What's happened here is Democrats and their pet media have lassoed a tiny exception where they argue around the edges and virtue signal as the sympathizers of the "frozen trucker." They then pretend there is no counter-point and present their "frozen trucker" exception as the totality of all possible opinions on the subject of Gorsuch's integrity.
You're also required to ignore an obvious contradiction where today's champions of the "frozen trucker" had no problem joining a unanimous vote when Gorsuch, was confirmed by the Senate to his seat on the 10th U.S. Circuit Court of Appeals without a single dissenting vote.
http://dailycaller.com/2017/02/01/meet- ... h-in-2006/
Daily Caller merely quoted a fact.
USA Today showed both sides of the argument to offer an informed opinion. Try it sometime.
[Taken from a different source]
[-17.93, 2.84, 11.67], [-19.92, 1.52, 11.61], [0.0, 0.0, 13.63], [-17.93, 4.16, 13.63], [-17.93, 2.85, 15.62], [0.0, 1.55, 15.62], [0.0, 0.0, 17.62], [-17.93, 4.16, 17.62], [-17.93, 2.85, 19.61], [0.0, 1.55, 19.61], [0.0, 0.0, 21.6], [-17.93, 4.16, 21.6], [-17.93, 2.85, 23.59], [0.0, 1.55, 23.59], [-19.92, 5.66, 25.54], [-17.92, 4.12, 25.58], [-17.94, 2.75, 27.51], [-0.01, 1.5, 27.5], [-19.75, 0.06, 29.55], [-18.03, 3.81, 29.61], [-13.45, 0.8, 43.01], [-10.96, 2.22, 43.01], [-13.45, 3.65, 43.01], [-15.93, 2.22, 40.89], [-12.62, 2.22, 40.77], [-14.27, 5.08, 40.77], [-13.45, 0.79, 38.52], [-10.96, 2.22, 38.52], [-13.45, 3.64, 38.52], [-15.94, 2.22, 36.27], [-12.61, 2.25, 36.24], [-14.3, 5.07, 36.23], [-13.45, 0.87, 34.02], [-10.96, 2.21, 33.95], [-13.45, 3.68, 33.91], [-15.95, 2.56, 31.64], [-12.56, 2.12, 31.49], [-14.23, 5.43, 31.69], [-8.47, 3.65, 43.01], [-5.98, 5.08, 43.01], [-8.47, 0.79, 43.01], [-10.95, 5.07, 40.89], [-7.63, 5.08, 40.77], [-9.29, 2.22, 40.77], [-8.46, 3.64, 38.52], [-5.97, 5.08, 38.52], [-8.47, 0.79, 38.52], [-10.99, 5.06, 36.45], [-7.72, 5.12, 36.26], [-9.32, 2.15, 36.24], [-8.44, 3.55, 34.06], [-5.98, 5.01, 34.14], [-8.4, 0.78, 33.85], [-10.83, 5.03, 32.38], [-7.47, 4.66, 31.82], [-9.37, 2.23, 31.47], [-3.49, 0.8, 43.01], [-1.0, 2.22, 43.01], [-3.49, 3.65, 43.01], [-5.97, 2.22, 40.89], [-2.65, 2.22, 40.77], [-4.31, 5.08, 40.77], [-3.48, 0.79, 38.52], [-0.99, 2.22, 38.52], [-3.49, 3.64, 38.52], [-5.98, 2.23, 36.32], [-2.63, 2.14, 36.24], [-4.23, 5.13, 36.26], [-3.57, 0.79, 33.83], [-1.0, 2.22, 33.96], [-3.51, 3.55, 34.06], [-5.99, 1.87, 31.6], [-2.58, 2.25, 31.47], [-4.49, 4.65, 31.82], [-18.43, 3.65, 43.01], [-15.94, 5.08, 43.01], [-18.43, 0.79, 43.01], [-0.99, 5.07, 40.89], [-17.6, 5.08, 40.77], [-19.25, 2.22, 40.77], [-18.43, 3.64, 38.52], [-15.94, 5.08, 38.52], [-18.43, 0.79, 38.52], [-0.95, 5.05, 36.45], [-17.57, 5.07, 36.23], [-19.26, 2.24, 36.25], [-18.43, 3.68, 33.91], [-15.94, 5.16, 33.92], [-18.43, 0.86, 34.02], [-1.14, 5.04, 32.39], [-17.65, 5.43, 31.69], [-19.33, 2.11, 31.5]], "relaxed_positions_A": [[-13.95, 2.5, 8.08], [-15.94, 1.45, 7.39], [-15.94, 0.02, 9.52], [-13.95, 4.18, 9.7], [-13.94, 2.84, 11.67], [-15.94, 1.52, 11.61], [-15.94, 0.0, 13.63], [-13.95, 4.16, 13.63], [-13.95, 2.85, 15.62], [-15.94, 1.55, 15.62], [-15.94, 0.0, 17.62], [-13.95, 4.16, 17.62], [-13.95, 2.85, 19.61], [-15.94, 1.55, 19.61], [-15.94, 0.0, 21.6], [-13.95, 4.16, 21.6], [-13.95, 2.85, 23.59], [-15.94, 1.55, 23.59], [-15.94, 5.67, 25.56], [-13.96, 4.11, 25.58], [-13.94, 2.73, 27.52], [-15.94, 1.41, 27.63], [-15.94, 5.35, 29.48], [-13.87, 3.78, 29.62], [-9.97, 2.5, 8.08], [-11.96, 1.45, 7.39], [-11.95, 0.02, 9.52], [-9.96, 4.18, 9.7], [-9.96, 2.84, 11.67], [-11.95, 1.52, 11.61], [-11.95, 0.0, 13.63], [-9.96, 4.16, 13.63], [-9.96, 2.85, 15.62], [-11.95, 1.55, 15.62], [-11.95, 0.0, 17.62], [-9.96, 4.16, 17.62], [-9.96, 2.85, 19.61], [-11.95, 1.55, 19.61], [-11.95, 0.0, 21.6], [-9.96, 4.16, 21.6], [-9.96, 2.85, 23.59], [-11.95, 1.55, 23.59], [-11.96, 5.66, 25.54], [-9.94, 4.18, 25.57], [-10.01, 2.91, 27.57], [-11.94, 1.49, 27.51], [-12.16, 0.05, 29.56], [-10.09, 4.06, 29.64], [-5.98, 2.5, 8.08], [-7.97, 1.45, 7.39], [-7.97, 0.02, 9.52], [-5.98, 4.18, 9.7], [-5.97, 2.84, 11.67], [-7.97, 1.52, 11.61], [-7.97, 0.0, 13.63], [-5.98, 4.16, 13.63], [-5.98, 2.85, 15.62], [-7.97, 1.55, 15.62], [-7.97, 0.0, 17.62], [-5.98, 4.16, 17.62], [-5.98, 2.85, 19.61], [-7.97, 1.55, 19.61], [-7.97, 0.0, 21.6], [-5.98, 4.16, 21.6], [-5.98, 2.85, 23.59], [-7.97, 1.55, 23.59], [-7.95, 0.05, 25.64], [-5.98, 4.19, 25.61], [-5.98, 3.04, 27.71], [-7.97, 1.68, 27.6], [-8.35, 0.25, 29.63], [-5.98, 4.5, 29.66], [-2.0, 2.5, 8.08], [-3.99, 1.45, 7.39], [-3.98, 0.02, 9.52], [-1.99, 4.18, 9.7], [-1.99, 2.84, 11.67], [-3.98, 1.52, 11.61], [-3.98, 0.0, 13.63], [-1.99, 4.16, 13.63], [-1.99, 2.85, 15.62], [-3.98, 1.55, 15.62], [-3.98, 0.0, 17.62], [-1.99, 4.16, 17.62], [-1.99, 2.85, 19.61], [-3.98, 1.55, 19.61], [-3.98, 0.0, 21.6], [-1.99, 4.16, 21.6], [-1.99, 2.85, 23.59], [-3.98, 1.55, 23.59], [-4.0, 0.05, 25.64], [-2.01, 4.18, 25.57], [-1.95, 2.91, 27.57], [-3.98, 1.68, 27.6], [-3.61, 0.25, 29.63], [-1.87, 4.06, 29.64], [-17.93, 2.5, 8.08], [-0.0, 1.45, 7.39], [-19.92, 0.02, 9.52], [-17.93, 4.18, 9.7], [-17.93, 2.84, 11.67], [-19.92, 1.52, 11.61], [0.0, 0.0, 13.63], [-17.93, 4.16, 13.63], [-17.93, 2.85, 15.62], [0.0, 1.55, 15.62], [0.0, 0.0, 17.62], [-17.93, 4.16, 17.62], [-17.93, 2.85, 19.61], [0.0, 1.55, 19.61], [0.0, 0.0, 21.6], [-17.93, 4.16, 21.6], [-17.93, 2.85, 23.59], [0.0, 1.55, 23.59], [-19.92, 5.66, 25.54], [-17.92, 4.11, 25.58], [-17.94, 2.73, 27.52], [-0.02, 1.49, 27.51], [-19.72, 0.05, 29.56], [-18.02, 3.78, 29.62], [-13.46, 0.8, 43.02], [-10.96, 2.23, 43.01], [-13.46, 3.65, 43.02], [-15.94, 2.22, 40.9], [-12.62, 2.23, 40.78], [-14.28, 5.08, 40.78], [-13.45, 0.79, 38.53], [-10.96, 2.23, 38.53], [-13.45, 3.65, 38.53], [-15.94, 2.23, 36.26], [-12.62, 2.26, 36.25], [-14.3, 5.07, 36.22], [-13.44, 0.89, 34.03], [-10.96, 2.23, 33.97], [-13.44, 3.7, 33.91], [-15.94, 2.57, 31.66], [-12.56, 2.15, 31.51], [-14.21, 5.45, 31.71], [-8.47, 3.66, 43.02], [-5.98, 5.08, 43.01], [-8.48, 0.8, 43.02], [-10.96, 5.08, 40.9], [-7.64, 5.08, 40.78], [-9.3, 2.23, 40.78], [-8.47, 3.65, 38.53], [-5.98, 5.08, 38.53], [-8.47, 0.79, 38.53], [-10.99, 5.06, 36.47], [-7.72, 5.11, 36.27], [-9.31, 2.15, 36.25], [-8.44, 3.55, 34.07], [-5.98, 5.02, 34.14], [-8.4, 0.79, 33.88], [-10.81, 5.07, 32.39], [-7.49, 4.66, 31.84], [-9.34, 2.25, 31.49], [-3.49, 0.8, 43.02], [-1.0, 2.23, 43.01], [-3.49, 3.65, 43.02], [-5.98, 2.22, 40.9], [-2.66, 2.23, 40.78], [-4.31, 5.08, 40.78], [-3.49, 0.79, 38.53], [-1.0, 2.23, 38.53], [-3.49, 3.65, 38.53], [-5.98, 2.23, 36.3], [-2.64, 2.15, 36.25], [-4.23, 5.11, 36.27], [-3.56, 0.79, 33.88], [-1.0, 2.24, 33.97], [-3.51, 3.56, 34.08], [-5.98, 1.88, 31.61], [-2.62, 2.26, 31.49], [-4.47, 4.66, 31.84], [-18.44, 3.66, 43.02], [-15.94, 5.08, 43.01], [-18.44, 0.8, 43.02], [-0.99, 5.08, 40.9], [-17.6, 5.08, 40.78], [-19.26, 2.23, 40.78], [-18.43, 3.65, 38.53], [-15.94, 5.08, 38.53], [-18.43, 0.79, 38.53], [-0.96, 5.06, 36.47], [-17.58, 5.07, 36.22], [-19.26, 2.26, 36.26], [-18.44, 3.7, 33.91], [-15.94, 5.17, 33.91], [-18.44, 0.89, 34.03], [-1.15, 5.07, 32.39], [-17.67, 5.45, 31.71], [-19.33, 2.15, 31.51]], "largest_force_eV_per_A": 0.022}, "run_times": ["structure search with the learned potential PET-MAD and D3 (192 atoms): 364 s on 16 vCPUs (AMD EPYC).", "r²SCAN+rVV10 potentials and edges of a bulk crystal in our DFT code (4 atoms): 5 s on 16 vCPUs (AMD EPYC).", "HSE06 band edges of a bulk crystal in our DFT code (4 atoms): 8 s on 16 vCPUs (AMD EPYC).", "r²SCAN+rVV10 relaxation of a slab in our DFT code, 7 runs (72 to 192 atoms): 67 to 1,070 s each on 16 vCPUs (AMD EPYC, Intel Xeon).", "r²SCAN+rVV10 single point of a slab in our DFT code, 3 runs (192 atoms): 289 to 368 s each on 60 vCPUs (Intel Xeon).", "r²SCAN+rVV10 single point of a slab in our DFT code, 4 runs (72 to 120 atoms): 93 to 144 s each on 16 vCPUs (AMD EPYC, Intel Xeon)."]}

If I'd only wanted one side, I would have done what you did - stopped at Slate or Think Progress, and remained overall ignorant.
However, some of us are not satisfied with a section of an exception. They want both sides of the whole story. That story says Gorsuch will stay with the law even if the law should run contrary to his sympathies. He believes in the long run adherence to the law will protect the little guy from the corruption of the powerful.
In what Progressives are calling "the frozen trucker" case the Truck company may have been jerks, but in Gorsuch's dissent he believes they did not break the law.